● ABOUT THIS EXERCISE
Every entry must appear in the answer exactly as it does here.

***** LISTED ENTRIES *****

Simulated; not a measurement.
{"formula": "Pr2BiN", "space_group": "P4/nmm", "property": "Bader charges", "method": {"name": "r²SCAN+rVV10, with Bader's analysis of the density", "program": "our DFT code", "known_error": "In our tests on ten compounds of lanthanides with 4f in the core, our DFT code's charge on the lanthanide was 0.03 to 0.08 e higher than VASP's, and no other element's differed by more."}, "notes": ["Sites are numbered by element in the order of the structure's list, and are given only where an element's atoms differ by 0.05 e or more.", "A Bader charge is not an oxidation state: in a salt it's usually smaller, and in an alloy it also counts how the atoms share the space.", "Our own script averages the atoms' charges, and gives any maximum of the density on a bond between two like atoms of a non-metal or metalloid to those atoms.", "Electrons between the atoms, as in an electride, count as an atom's unless the density has a maximum there.", "The values leave out spin–orbit coupling.", "The remaining notes are on the crystal's structure and ground state.", "Pr is calculated as trivalent, with its 4f electrons held in the core, so their moment and levels are left out. Its PAW file is pslibrary's, regenerated with an added f projector that was set by agreement with VASP.", "The ground state's values with spin–orbit coupling are our DFT code's without it, plus the changes that VASP finds in r²SCAN, since our DFT code can't add it with our PAW files that hold 4f electrons in the core."], "caution": "The crystal's structure or ground state is in some doubt; see the notes after the results.", "structure": {"origin_choice": 2, "cell": {"a": 4.751, "c": 9.429}, "sites": [["Pr", "2a", 0.75, 0.25, 0], ["Pr", "2c", 0.25, 0.25, 0.3272], ["Bi", "2c", 0.25, 0.25, 0.6951], ["N", "2c", 0.25, 0.25, 0.0835]], "relaxed_in": "r²SCAN+rVV10", "starting_structure": "a calculated one from the Materials Project"}, "values": {"mean_charges_e": {"Pr": 1.7, "Bi": -1.6, "N": -1.81}, "charges_of_unlike_sites_e": {"Pr1": 1.76, "Pr2": 1.65}, "mean_basin_volumes_Å3": {"Pr": 21.5, "Bi": 47.9, "N": 15.6}}, "ground_state": {"method": "r²SCAN+rVV10", "program": "our DFT code", "energy_above_hull_meV_per_atom": 7, "magnetic_order_without_4f_moments": "none"}, "notes_on_the_results": {"notes": ["The remaining notes are on the crystal's structure and ground state.", "The ground state's bands, in r²SCAN+rVV10, touch or overlap only slightly, and that functional can close a real gap."]}, "run_times": {"this_property": ["Our DFT code, r²SCAN+rVV10 single point with Bader charges (8 atoms, 432 k-points): 22 s on 4 vCPUs (AMD EPYC)."]}}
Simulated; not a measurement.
{"formula": "Pd12Au3Zn", "space_group": "P4/mmm", "property": "magnetic ground state among collinear orders", "method": {"name": "r²SCAN", "program": "dft", "known_error": "On metals with no moment on V to Ni or in an f shell in our tests, it told rightly whether a magnet has a net moment or is an antiferromagnet in 4 of 7, gave moments to 7 of 18 that have no magnetic order, and made weak magnets' moments several times too large. Its competing phases and elements may have used any of our builds. Put on one zero, their energies agreed within 0.13 meV per atom in nine of ten, but about one magnetic run in fifty ended in another state."}, "notes": ["The moments are spins alone, and a site's is that within a sphere whose radius is about 0.4 of its atom's shortest bond.", "A label such as Pd1 counts that element's sites, in the structure's order.", "The values with spin–orbit coupling rest on a further run, with no atom moved and the spins started along c. All the others leave it out.", "This is the lowest state found from 11 collinear starts.", "r²SCAN can give a metal moments that are too large, or that the real one lacks, and can choose the wrong order."], "caution": "Some of these results are doubtful; see the notes after them.", "values": {"magnetic_order": "ferromagnetic", "kind_of_order_is_decided_in_this_method": true, "net_moment_μB_per_formula_unit": 1.17, "magnetisation_T": 0.056, "site_moments_μB": {"Pd1": 0.17, "Pd2": 0.06, "Pd3": 0.09, "Pd4": 0.13, "Pd5": 0.07}, "spin_polarisation_at_fermi_level_percent": -16, "with_spin_orbit": {"net_spin_moment_μB_per_formula_unit": 0.0}, "without_it_on_the_same_k_points": {"net_spin_moment_μB_per_formula_unit": 0.36}}, "structure": {"cell": {"a": 3.949, "c": 15.674}, "sites": [["Pd", "1a", 0, 0, 0], ["Pd", "1b", 0, 0, 0.5], ["Pd", "2g", 0, 0, 0.2543], ["Pd", "4i", 0, 0.5, 0.1271], ["Pd", "4i", 0, 0.5, 0.3818], ["Au", "1c", 0.5, 0.5, 0], ["Au", "2h", 0.5, 0.5, 0.2544], ["Zn", "1d", 0.5, 0.5, 0.5]], "relaxed_in": "r²SCAN", "starting_structure": "a calculated one from the Alexandria database"}, "ground_state": {"method": "r²SCAN", "program": "dft", "energy_above_hull_meV_per_atom": 4}, "notes_on_the_results": {"notes": ["The polarisation is averaged over about 0.1 eV, and is negative since it favours the minority spin.", "Its states at the Fermi level have no value with spin–orbit coupling, since the ground state and the further runs with it and without it don't all have the same net moment, which may or may not be the coupling's doing.", "The moments vanish in a run with spin–orbit coupling, so the magnetic order that is given may exist only without it."]}}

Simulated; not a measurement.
{"formula": "RhPS", "space_group": "Pca2_1", "property": "spin–orbit splittings at the band edges", "method": {"name": "r²SCAN with spin–orbit coupling", "program": "dft", "known_error": "In our tests on 11 semiconductors with no atom heavier than tellurium, r²SCAN's split-off energies were typically 5% under the measured ones (in Carrier and Wei, arXiv:cond-mat/0403409), while its gaps are usually too narrow, and its spin splittings have had only one test against measurement (Sakano et al., arXiv:1205.3005)."}, "notes": ["The bands, and so the gap, were made self-consistent with spin–orbit coupling, with no atom moved.", "Coordinates of k are in the reciprocal axes of the conventional cell.", "The remaining notes are on the crystal's structure and ground state.", "The gap in r²SCAN is typically 20 to 30% too narrow, by our tests."], "values": {"r²SCAN_gap_without_the_coupling_eV": 1.63, "r²SCAN_gap_with_the_coupling_eV": 1.6, "valence_top_at": "near k = (0.37, 0.5, 0)", "conduction_bottom_at": "near k = (0.39, 0.49, 0.39)", "valence_spin_splitting_meV": 38, "conduction_spin_splitting_meV": 26}, "structure": {"cell": {"a": 5.661, "b": 5.698, "c": 5.641}, "sites": [["Rh", "4a", 0.0091, 0.2408, 0], ["P", "4a", 0.1094, 0.1342, 0.387], ["S", "4a", 0.1096, 0.6431, 0.1043]], "relaxed_in": "r²SCAN", "starting_structure": "a calculated one from the Open Quantum Materials Database"}, "ground_state": {"method": "r²SCAN", "program": "dft", "energy_above_hull_meV_per_atom": 0, "magnetic_order": "none"}, "notes_on_the_results": {"notes": ["Without the coupling, neither edge is a threefold level that lies clear of the other bands, so no split-off energy is given.", "Spins at the valence edge: the band's two branches lie 38 meV apart. The edge lies 0.139 Å⁻¹ from the zone-boundary point k = (0.5, 0.5, 0), where time reversal makes them meet, and 137 meV higher than the band there. That is more than the splitting, so the edge has been moved by something else, and no linear coefficient describes it. Close to that point the band's branches part by 2αk, with α of 0.87 eV Å along [1 0 0] and next to nothing across it, which doesn't count as the edge's.", "Spins at the conduction edge: the band's two branches lie 26 meV apart. The edge lies 0.172 Å⁻¹ from the zone-boundary point k = (0.5, 0.5, 0.5), where time reversal makes them meet, and 260 meV lower than the band there. That is more than the splitting, so the edge has been moved by something else, and no linear coefficient describes it."]}, "run_times": {"this_property": ["r²SCAN+SOC single point with band energies (12 atoms, 54 k-points, with a search for the band edges over many further k-points): 36 s on 16 vCPUs (AMD EPYC)."]}}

*****

● ANSWER SPACE
Simulated; not a measurement.
{"formula": "Pr2BiN", "space_group": "P4/nmm", "property": "Bader charges", "method": {"name": "r²SCAN+rVV10, with Bader's analysis of the density", "program": "our DFT code", "known_error": "In our tests on ten compounds of lanthanides with 4f in the core, our DFT code's charge on the lanthanide was 0.03 to 0.08 e higher than VASP's, and no other element's differed by more."}, "notes": ["Sites are numbered by element in the order of the structure's list, and are given only where an element's atoms differ by 0.05 e or more.", "A Bader charge is not an oxidation state: in a salt it's usually smaller, and in an alloy it also counts how the atoms share the space.", "Our own script averages the atoms' charges, and gives any maximum of the density on a bond between two like atoms of a non-metal or metalloid to those atoms.", "Electrons between the atoms, as in an electride, count as an atom's unless the density has a maximum there.", "The values leave out spin–orbit coupling.", "The remaining notes are on the crystal's structure and ground state.", "Pr is calculated as trivalent, with its 4f electrons held in the core, so their moment and levels are left out. Its PAW file is pslibrary's, regenerated with an added f projector that was set by agreement with VASP.", "The ground state's values with spin–orbit coupling are our DFT code's without it, plus the changes that VASP finds in r²SCAN, since our DFT code can't add it with our PAW files that hold 4f electrons in the core."], "caution": "The crystal's structure or ground state is in some doubt; see the notes after the results.", "structure": {"origin_choice": 2, "cell": {"a": 4.751, "c": 9.429}, "sites": [["Pr", "2a", 0.75, 0.25, 0], ["Pr", "2c", 0.25, 0.25, 0.3272], ["Bi", "2c", 0.25, 0.25, 0.6951], ["N", "2c", 0.25, 0.25, 0.0835]], "relaxed_in": "r²SCAN+rVV10", "starting_structure": "a calculated one from the Materials Project"}, "values": {"mean_charges_e": {"Pr": 1.7, "Bi": -1.6, "N": -1.81}, "charges_of_unlike_sites_e": {"Pr1": 1.76, "Pr2": 1.65}, "mean_basin_volumes_Å3": {"Pr": 21.5, "Bi": 47.9, "N": 15.6}}, "ground_state": {"method": "r²SCAN+rVV10", "program": "our DFT code", "energy_above_hull_meV_per_atom": 7, "magnetic_order_without_4f_moments": "none"}, "notes_on_the_results": {"notes": ["The remaining notes are on the crystal's structure and ground state.", "The ground state's bands, in r²SCAN+rVV10, touch or overlap only slightly, and that functional can close a real gap."]}, "run_times": {"this_property": ["Our DFT code, r²SCAN+rVV10 single point with Bader charges (8 atoms, 432 k-points): 22 s on 4 vCPUs (AMD EPYC)."]}}
Simulated; not a measurement.
{"formula": "Pd12Au3Zn", "space_group": "P4/mmm", "property": "magnetic ground state among collinear orders", "method": {"name": "r²SCAN", "program": "dft", "known_error": "On metals with no moment on V to Ni or in an f shell in our tests, it told rightly whether a magnet has a net moment or is an antiferromagnet in 4 of 7, gave moments to 7 of 18 that have no magnetic order, and made weak magnets' moments several times too large. Its competing phases and elements may have used any of our builds. Put on one zero, their energies agreed within 0.13 meV per atom in nine of ten, but about one magnetic run in fifty ended in another state."}, "notes": ["The moments are spins alone, and a site's is that within a sphere whose radius is about 0.4 of its atom's shortest bond.", "A label such as Pd1 counts that element's sites, in the structure's order.", "The values with spin–orbit coupling rest on a further run, with no atom moved and the spins started along c. All the others leave it out.", "This is the lowest state found from 11 collinear starts.", "r²SCAN can give a metal moments that are too large, or that the real one lacks, and can choose the wrong order."], "caution": "Some of these results are doubtful; see the notes after them.", "values": {"magnetic_order": "ferromagnetic", "kind_of_order_is_decided_in_this_method": true, "net_moment_μB_per_formula_unit": 1.17, "magnetisation_T": 0.056, "site_moments_μB": {"Pd1": 0.17, "Pd2": 0.06, "Pd3": 0.09, "Pd4": 0.13, "Pd5": 0.07}, "spin_polarisation_at_fermi_level_percent": -16, "with_spin_orbit": {"net_spin_moment_μB_per_formula_unit": 0.0}, "without_it_on_the_same_k_points": {"net_spin_moment_μB_per_formula_unit": 0.36}}, "structure": {"cell": {"a": 3.949, "c": 15.674}, "sites": [["Pd", "1a", 0, 0, 0], ["Pd", "1b", 0, 0, 0.5], ["Pd", "2g", 0, 0, 0.2543], ["Pd", "4i", 0, 0.5, 0.1271], ["Pd", "4i", 0, 0.5, 0.3818], ["Au", "1c", 0.5, 0.5, 0], ["Au", "2h", 0.5, 0.5, 0.2544], ["Zn", "1d", 0.5, 0.5, 0.5]], "relaxed_in": "r²SCAN", "starting_structure": "a calculated one from the Alexandria database"}, "ground_state": {"method": "r²SCAN", "program": "dft", "energy_above_hull_meV_per_atom": 4}, "notes_on_the_results": {"notes": ["The polarisation is averaged over about 0.1 eV, and is negative since it favours the minority spin.", "Its states at the Fermi level have no value with spin–orbit coupling, since the ground state and the further runs with it and without it don't all have the same net moment, which may or may not be the coupling's doing.", "The moments vanish in a run with spin–orbit coupling, so the magnetic order that is given may exist only without it."]}}

Simulated; not a measurement.
{"formula": "RhPS", "space_group": "Pca2_1", "property": "spin–orbit splittings at the band edges", "method": {"name": "r²SCAN with spin–orbit coupling", "program": "dft", "known_error": "In our tests on 11 semiconductors with no atom heavier than tellurium, r²SCAN's split-off energies were typically 5% under the measured ones (in Carrier and Wei, arXiv:cond-mat/0403409), while its gaps are usually too narrow, and its spin splittings have had only one test against measurement (Sakano et al., arXiv:1205.3005)."}, "notes": ["The bands, and so the gap, were made self-consistent with spin–orbit coupling, with no atom moved.", "Coordinates of k are in the reciprocal axes of the conventional cell.", "The remaining notes are on the crystal's structure and ground state.", "The gap in r²SCAN is typically 20 to 30% too narrow, by our tests."], "values": {"r²SCAN_gap_without_the_coupling_eV": 1.63, "r²SCAN_gap_with_the_coupling_eV": 1.6, "valence_top_at": "near k = (0.37, 0.5, 0)", "conduction_bottom_at": "near k = (0.39, 0.49, 0.39)", "valence_spin_splitting_meV": 38, "conduction_spin_splitting_meV": 26}, "structure": {"cell": {"a": 5.661, "b": 5.698, "c": 5.641}, "sites": [["Rh", "4a", 0.0091, 0.2408, 0], ["P", "4a", 0.1094, 0.1342, 0.387], ["S", "4a", 0.1096, 0.6431, 0.1043]], "relaxed_in": "r²SCAN", "starting_structure": "a calculated one from the Open Quantum Materials Database"}, "ground_state": {"method": "r²SCAN", "program": "dft", "energy_above_hull_meV_per_atom": 0, "magnetic_order": "none"}, "notes_on_the_results": {"notes": ["Without the coupling, neither edge is a threefold level that lies clear of the other bands, so no split-off energy is given.", "Spins at the valence edge: the band's two branches lie 38 meV apart. The edge lies 0.139 Å⁻¹ from the zone-boundary point k = (0.5, 0.5, 0), where time reversal makes them meet, and 137 meV higher than the band there. That is more than the splitting, so the edge has been moved by something else, and no linear coefficient describes it. Close to that point the band's branches part by 2αk, with α of 0.87 eV Å along [1 0 0] and next to nothing across it, which doesn't count as the edge's.", "Spins at the conduction edge: the band's two branches lie 26 meV apart. The edge lies 0.172 Å⁻¹ from the zone-boundary point k = (0.5, 0.5, 0.5), where time reversal makes them meet, and 260 meV lower than the band there. That is more than the splitting, so the edge has been moved by something else, and no linear coefficient describes it."]}, "run_times": {"this_property": ["r²SCAN+SOC single point with band energies (12 atoms, 54 k-points, with a search for the band edges over many further k-points): 36 s on 16 vCPUs (AMD EPYC)."]}}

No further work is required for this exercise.